Question

cosA=-3/5, pi<=A,=3pi/2 find sin2A

Answer 1

Answer:

Given that cosA=-3/5

and

$\pi \leqslant A < \frac{3 \pi}{2} \\ \implies \: A \: lies \: in \: 3rd \: quadrant$

As ,

$sin^{2} A \: + cos {}^{2} A = 1 \\ \implies \: ( \frac{ - 3}{5}) ^{2} + sin {}^{2} A = 1 \\ \implies \: sin {}^{2} A = \frac{16}{25} \\ \implies \: sinA = \pm \frac{4}{5}$

As x € 3rd quadrant

⟹ only cot and tan will be positive and other trigonometric ratios will be negative hence SinA will be negative.

TASK DESCRIPTION:
Answer these questions from the trigonometry text on finding sin2A.
1. What value of cosA is given?
2. In which quadrant does A lie?
3. Which two trigonometric ratios are said to be positive?

DATA SEGMENT:
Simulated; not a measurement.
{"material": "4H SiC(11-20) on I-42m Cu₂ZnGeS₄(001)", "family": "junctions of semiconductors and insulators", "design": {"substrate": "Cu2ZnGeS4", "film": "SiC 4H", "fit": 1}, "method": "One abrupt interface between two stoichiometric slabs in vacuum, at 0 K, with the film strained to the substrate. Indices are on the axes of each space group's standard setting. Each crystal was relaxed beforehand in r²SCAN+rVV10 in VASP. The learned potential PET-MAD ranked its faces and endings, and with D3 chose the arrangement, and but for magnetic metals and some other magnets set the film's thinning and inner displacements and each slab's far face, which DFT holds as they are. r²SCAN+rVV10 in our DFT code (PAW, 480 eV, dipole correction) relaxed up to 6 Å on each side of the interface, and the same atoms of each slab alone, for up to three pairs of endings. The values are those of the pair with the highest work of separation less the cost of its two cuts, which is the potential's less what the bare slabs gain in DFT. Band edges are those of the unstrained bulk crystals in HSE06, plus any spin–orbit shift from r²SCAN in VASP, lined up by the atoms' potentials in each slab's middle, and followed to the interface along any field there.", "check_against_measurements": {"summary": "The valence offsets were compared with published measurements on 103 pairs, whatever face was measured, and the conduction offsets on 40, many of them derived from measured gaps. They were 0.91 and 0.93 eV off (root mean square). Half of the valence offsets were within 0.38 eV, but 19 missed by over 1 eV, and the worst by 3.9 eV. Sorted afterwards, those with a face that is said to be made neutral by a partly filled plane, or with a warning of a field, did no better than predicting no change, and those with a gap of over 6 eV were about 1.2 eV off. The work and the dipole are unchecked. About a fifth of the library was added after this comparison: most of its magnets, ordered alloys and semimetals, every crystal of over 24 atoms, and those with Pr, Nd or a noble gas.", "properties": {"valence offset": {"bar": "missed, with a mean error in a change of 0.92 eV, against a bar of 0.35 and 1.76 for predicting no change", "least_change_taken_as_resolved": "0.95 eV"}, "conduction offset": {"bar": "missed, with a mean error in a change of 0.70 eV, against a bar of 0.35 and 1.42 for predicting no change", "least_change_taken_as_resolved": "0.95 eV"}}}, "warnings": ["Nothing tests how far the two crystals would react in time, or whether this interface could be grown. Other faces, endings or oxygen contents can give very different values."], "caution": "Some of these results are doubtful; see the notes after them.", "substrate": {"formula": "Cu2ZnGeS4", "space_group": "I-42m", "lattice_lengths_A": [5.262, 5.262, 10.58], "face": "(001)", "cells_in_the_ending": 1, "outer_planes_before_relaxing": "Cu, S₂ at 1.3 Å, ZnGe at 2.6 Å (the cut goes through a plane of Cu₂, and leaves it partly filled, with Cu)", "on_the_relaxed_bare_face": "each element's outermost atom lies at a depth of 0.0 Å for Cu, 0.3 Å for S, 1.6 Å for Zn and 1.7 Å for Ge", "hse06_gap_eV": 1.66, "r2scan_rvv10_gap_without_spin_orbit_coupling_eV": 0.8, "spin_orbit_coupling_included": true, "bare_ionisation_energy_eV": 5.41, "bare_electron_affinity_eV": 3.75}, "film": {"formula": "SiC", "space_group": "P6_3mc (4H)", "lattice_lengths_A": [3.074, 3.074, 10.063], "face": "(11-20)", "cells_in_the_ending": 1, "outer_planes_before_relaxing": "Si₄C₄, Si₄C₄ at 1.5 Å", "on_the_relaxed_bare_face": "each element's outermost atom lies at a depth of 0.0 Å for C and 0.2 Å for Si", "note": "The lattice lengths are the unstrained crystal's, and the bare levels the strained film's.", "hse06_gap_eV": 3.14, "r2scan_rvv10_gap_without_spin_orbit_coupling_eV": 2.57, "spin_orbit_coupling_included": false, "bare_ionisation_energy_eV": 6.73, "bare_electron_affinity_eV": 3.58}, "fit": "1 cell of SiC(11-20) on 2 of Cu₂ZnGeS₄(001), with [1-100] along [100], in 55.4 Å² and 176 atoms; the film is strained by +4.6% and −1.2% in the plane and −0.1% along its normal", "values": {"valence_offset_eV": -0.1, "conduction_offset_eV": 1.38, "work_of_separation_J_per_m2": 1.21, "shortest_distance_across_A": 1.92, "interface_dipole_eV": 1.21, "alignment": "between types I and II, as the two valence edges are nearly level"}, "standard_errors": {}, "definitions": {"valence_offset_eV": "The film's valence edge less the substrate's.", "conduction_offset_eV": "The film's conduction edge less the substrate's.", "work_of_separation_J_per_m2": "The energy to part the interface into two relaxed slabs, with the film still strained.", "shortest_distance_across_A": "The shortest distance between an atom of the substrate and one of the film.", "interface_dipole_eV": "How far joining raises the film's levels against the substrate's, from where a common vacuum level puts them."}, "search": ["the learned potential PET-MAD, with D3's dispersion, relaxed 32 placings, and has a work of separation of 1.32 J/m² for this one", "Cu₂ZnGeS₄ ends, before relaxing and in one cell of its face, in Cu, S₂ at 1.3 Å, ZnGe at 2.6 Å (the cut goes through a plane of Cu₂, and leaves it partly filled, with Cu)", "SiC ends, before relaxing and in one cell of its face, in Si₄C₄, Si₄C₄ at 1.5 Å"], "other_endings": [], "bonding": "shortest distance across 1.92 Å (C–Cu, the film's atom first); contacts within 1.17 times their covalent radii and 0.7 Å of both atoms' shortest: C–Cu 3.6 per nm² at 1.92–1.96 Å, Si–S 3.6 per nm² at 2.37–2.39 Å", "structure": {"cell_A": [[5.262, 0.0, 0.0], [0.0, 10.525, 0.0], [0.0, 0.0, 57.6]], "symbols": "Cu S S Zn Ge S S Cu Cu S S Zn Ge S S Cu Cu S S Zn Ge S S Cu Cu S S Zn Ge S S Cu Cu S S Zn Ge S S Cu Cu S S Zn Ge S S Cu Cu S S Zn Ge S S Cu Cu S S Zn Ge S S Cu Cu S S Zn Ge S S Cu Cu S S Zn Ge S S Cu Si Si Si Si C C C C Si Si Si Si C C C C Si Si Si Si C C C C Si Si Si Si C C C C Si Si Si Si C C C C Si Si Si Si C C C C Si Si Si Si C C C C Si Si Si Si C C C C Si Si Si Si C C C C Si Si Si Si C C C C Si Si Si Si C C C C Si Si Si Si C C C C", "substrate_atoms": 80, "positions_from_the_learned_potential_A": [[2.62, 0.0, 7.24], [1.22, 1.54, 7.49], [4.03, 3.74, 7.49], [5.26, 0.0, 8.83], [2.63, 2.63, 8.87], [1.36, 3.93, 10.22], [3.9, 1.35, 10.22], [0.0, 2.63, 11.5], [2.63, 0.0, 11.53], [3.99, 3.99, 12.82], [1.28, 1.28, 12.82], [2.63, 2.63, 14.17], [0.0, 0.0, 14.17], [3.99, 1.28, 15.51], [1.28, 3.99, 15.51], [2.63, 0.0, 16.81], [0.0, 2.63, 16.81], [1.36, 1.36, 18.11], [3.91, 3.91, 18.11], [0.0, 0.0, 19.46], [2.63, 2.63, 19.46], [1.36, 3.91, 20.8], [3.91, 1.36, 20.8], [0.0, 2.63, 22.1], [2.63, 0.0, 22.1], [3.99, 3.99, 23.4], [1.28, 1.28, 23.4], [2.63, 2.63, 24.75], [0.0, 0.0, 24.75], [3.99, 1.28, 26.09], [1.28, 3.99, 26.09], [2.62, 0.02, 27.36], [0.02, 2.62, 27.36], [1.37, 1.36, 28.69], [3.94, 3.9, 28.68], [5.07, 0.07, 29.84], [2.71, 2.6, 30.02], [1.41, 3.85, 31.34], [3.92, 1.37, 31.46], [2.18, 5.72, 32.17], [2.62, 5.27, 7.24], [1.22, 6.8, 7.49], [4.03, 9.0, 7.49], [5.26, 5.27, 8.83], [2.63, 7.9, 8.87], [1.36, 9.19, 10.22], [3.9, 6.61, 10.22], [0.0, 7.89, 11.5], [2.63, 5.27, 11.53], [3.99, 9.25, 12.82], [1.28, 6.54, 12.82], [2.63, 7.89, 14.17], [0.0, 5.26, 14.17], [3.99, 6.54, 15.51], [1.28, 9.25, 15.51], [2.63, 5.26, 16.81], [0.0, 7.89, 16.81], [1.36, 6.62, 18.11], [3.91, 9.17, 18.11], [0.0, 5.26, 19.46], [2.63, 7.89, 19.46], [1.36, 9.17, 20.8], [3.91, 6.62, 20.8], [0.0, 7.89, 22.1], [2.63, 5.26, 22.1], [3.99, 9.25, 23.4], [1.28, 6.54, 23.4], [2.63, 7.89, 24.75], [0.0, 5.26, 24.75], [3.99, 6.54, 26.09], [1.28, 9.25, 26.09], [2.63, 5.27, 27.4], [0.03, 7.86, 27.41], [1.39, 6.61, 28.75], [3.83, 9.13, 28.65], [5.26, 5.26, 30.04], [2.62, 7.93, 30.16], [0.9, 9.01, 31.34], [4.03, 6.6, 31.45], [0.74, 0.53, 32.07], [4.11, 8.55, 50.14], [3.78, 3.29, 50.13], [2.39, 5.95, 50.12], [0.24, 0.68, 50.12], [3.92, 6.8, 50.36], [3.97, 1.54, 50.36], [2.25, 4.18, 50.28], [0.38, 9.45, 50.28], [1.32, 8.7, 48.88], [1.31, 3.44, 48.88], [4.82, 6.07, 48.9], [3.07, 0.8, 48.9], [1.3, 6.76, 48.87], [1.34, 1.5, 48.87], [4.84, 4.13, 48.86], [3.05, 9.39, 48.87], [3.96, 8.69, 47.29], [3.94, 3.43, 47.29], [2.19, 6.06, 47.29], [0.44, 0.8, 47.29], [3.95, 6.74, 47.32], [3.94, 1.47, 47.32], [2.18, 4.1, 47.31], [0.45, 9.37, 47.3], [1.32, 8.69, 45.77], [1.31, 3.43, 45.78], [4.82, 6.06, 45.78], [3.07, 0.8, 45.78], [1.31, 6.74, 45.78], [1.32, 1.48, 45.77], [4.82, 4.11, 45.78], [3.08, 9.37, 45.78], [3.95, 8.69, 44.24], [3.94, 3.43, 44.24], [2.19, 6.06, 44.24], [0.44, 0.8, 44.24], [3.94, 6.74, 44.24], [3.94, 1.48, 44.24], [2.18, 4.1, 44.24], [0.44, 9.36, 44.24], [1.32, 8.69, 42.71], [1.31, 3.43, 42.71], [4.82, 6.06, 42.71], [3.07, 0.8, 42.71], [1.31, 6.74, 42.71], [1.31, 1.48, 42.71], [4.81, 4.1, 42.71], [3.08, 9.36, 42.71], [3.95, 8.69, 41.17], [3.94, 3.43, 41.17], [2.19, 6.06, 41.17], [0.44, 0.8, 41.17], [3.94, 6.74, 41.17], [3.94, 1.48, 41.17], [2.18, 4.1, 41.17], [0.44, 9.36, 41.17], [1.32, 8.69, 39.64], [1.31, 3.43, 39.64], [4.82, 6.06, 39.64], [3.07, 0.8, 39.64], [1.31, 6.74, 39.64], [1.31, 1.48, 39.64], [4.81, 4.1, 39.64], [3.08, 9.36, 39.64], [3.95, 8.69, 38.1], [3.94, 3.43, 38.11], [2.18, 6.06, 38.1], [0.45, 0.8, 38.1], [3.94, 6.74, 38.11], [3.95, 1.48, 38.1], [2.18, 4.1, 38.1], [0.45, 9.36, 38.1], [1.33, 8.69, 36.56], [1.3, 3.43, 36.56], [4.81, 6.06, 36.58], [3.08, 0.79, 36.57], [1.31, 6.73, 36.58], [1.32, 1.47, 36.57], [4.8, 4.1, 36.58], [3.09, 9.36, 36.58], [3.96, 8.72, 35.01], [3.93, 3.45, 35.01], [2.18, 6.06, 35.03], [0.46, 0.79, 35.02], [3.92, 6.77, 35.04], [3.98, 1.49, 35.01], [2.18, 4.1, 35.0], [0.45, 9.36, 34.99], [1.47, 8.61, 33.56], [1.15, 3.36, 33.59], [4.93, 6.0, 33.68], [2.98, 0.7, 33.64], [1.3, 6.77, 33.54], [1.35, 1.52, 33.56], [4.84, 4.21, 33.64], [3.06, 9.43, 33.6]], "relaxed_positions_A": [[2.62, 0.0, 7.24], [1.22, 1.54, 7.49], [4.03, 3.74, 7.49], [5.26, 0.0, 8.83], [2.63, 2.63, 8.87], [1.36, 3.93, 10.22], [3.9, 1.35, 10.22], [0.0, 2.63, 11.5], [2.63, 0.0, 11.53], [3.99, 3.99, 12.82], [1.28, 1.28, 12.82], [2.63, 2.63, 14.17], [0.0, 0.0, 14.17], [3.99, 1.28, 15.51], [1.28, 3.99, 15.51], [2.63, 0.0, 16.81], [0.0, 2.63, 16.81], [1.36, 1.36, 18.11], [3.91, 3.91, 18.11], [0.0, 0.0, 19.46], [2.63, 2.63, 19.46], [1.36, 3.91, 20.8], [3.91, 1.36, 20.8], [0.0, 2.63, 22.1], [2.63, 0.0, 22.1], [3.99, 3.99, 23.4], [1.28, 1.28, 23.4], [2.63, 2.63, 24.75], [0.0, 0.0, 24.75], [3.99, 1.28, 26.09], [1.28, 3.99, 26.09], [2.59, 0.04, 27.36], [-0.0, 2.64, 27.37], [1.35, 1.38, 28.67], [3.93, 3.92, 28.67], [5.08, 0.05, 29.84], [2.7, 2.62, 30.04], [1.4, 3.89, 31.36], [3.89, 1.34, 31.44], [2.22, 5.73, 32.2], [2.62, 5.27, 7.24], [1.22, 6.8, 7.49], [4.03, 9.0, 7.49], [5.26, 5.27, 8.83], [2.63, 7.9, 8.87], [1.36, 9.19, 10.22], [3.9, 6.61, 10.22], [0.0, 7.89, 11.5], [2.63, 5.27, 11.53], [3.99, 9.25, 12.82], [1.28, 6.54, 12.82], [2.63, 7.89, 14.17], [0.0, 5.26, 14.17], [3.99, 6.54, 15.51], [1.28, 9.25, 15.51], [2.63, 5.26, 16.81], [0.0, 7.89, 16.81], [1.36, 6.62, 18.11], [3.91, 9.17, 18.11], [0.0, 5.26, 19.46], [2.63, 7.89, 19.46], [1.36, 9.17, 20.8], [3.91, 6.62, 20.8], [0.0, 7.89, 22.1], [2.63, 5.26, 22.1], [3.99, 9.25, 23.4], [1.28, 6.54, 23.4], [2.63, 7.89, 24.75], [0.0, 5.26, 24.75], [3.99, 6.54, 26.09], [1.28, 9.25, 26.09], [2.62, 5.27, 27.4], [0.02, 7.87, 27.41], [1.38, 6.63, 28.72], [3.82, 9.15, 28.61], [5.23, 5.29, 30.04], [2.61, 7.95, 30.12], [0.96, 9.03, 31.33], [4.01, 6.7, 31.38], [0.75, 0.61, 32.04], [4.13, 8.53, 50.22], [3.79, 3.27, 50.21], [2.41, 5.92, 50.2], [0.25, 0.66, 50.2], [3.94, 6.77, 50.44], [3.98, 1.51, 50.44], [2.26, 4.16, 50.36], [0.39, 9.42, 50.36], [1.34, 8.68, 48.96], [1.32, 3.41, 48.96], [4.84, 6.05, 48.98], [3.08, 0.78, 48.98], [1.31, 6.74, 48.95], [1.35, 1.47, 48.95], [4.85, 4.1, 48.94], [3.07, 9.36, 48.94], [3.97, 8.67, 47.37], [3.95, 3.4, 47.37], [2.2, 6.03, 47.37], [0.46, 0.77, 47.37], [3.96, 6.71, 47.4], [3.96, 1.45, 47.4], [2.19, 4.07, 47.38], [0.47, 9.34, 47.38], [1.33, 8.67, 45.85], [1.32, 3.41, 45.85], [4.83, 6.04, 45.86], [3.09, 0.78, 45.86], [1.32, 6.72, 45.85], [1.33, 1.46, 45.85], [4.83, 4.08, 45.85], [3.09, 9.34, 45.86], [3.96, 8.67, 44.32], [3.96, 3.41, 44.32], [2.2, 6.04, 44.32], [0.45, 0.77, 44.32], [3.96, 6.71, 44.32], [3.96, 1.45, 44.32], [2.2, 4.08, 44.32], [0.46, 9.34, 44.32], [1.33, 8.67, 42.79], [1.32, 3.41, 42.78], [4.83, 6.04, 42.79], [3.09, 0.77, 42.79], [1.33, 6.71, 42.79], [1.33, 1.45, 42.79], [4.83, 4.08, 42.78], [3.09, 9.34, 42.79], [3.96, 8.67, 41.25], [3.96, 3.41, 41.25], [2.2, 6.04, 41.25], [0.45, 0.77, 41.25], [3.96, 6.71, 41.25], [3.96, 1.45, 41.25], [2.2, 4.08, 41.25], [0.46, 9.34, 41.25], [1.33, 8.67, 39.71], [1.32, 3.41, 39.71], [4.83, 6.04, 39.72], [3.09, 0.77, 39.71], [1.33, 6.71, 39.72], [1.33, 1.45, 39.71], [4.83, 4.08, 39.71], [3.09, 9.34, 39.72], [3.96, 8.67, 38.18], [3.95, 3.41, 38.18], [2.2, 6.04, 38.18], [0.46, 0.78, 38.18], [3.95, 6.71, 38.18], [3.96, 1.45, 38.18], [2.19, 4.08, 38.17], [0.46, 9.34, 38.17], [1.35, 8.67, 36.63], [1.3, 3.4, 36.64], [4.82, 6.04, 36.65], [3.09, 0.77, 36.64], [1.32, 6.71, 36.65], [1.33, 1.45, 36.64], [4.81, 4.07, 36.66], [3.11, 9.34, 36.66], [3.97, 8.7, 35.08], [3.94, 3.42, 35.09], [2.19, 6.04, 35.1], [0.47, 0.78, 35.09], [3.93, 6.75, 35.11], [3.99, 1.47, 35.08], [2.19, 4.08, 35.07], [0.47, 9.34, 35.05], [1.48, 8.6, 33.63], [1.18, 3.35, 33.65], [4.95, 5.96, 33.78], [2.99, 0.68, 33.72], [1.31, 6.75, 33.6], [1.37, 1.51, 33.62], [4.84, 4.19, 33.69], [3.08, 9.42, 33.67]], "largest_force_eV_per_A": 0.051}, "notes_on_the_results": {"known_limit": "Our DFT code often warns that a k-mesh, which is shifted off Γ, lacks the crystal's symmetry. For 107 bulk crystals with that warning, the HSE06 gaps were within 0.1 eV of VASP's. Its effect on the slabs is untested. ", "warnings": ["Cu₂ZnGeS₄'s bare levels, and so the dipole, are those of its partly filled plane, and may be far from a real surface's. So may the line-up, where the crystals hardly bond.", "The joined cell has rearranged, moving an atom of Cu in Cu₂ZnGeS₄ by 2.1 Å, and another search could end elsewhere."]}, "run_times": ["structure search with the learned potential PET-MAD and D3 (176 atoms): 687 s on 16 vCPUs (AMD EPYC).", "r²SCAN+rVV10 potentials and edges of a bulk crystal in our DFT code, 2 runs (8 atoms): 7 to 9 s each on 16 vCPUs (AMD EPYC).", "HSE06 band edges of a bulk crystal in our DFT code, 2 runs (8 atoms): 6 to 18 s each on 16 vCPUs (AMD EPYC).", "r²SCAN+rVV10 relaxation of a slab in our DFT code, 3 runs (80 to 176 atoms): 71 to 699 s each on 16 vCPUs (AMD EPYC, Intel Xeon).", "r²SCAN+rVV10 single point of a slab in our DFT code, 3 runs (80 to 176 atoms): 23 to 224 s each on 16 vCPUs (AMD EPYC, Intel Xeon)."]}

RESULT:
1. -3/5
2. The 3rd quadrant
3. cot and tan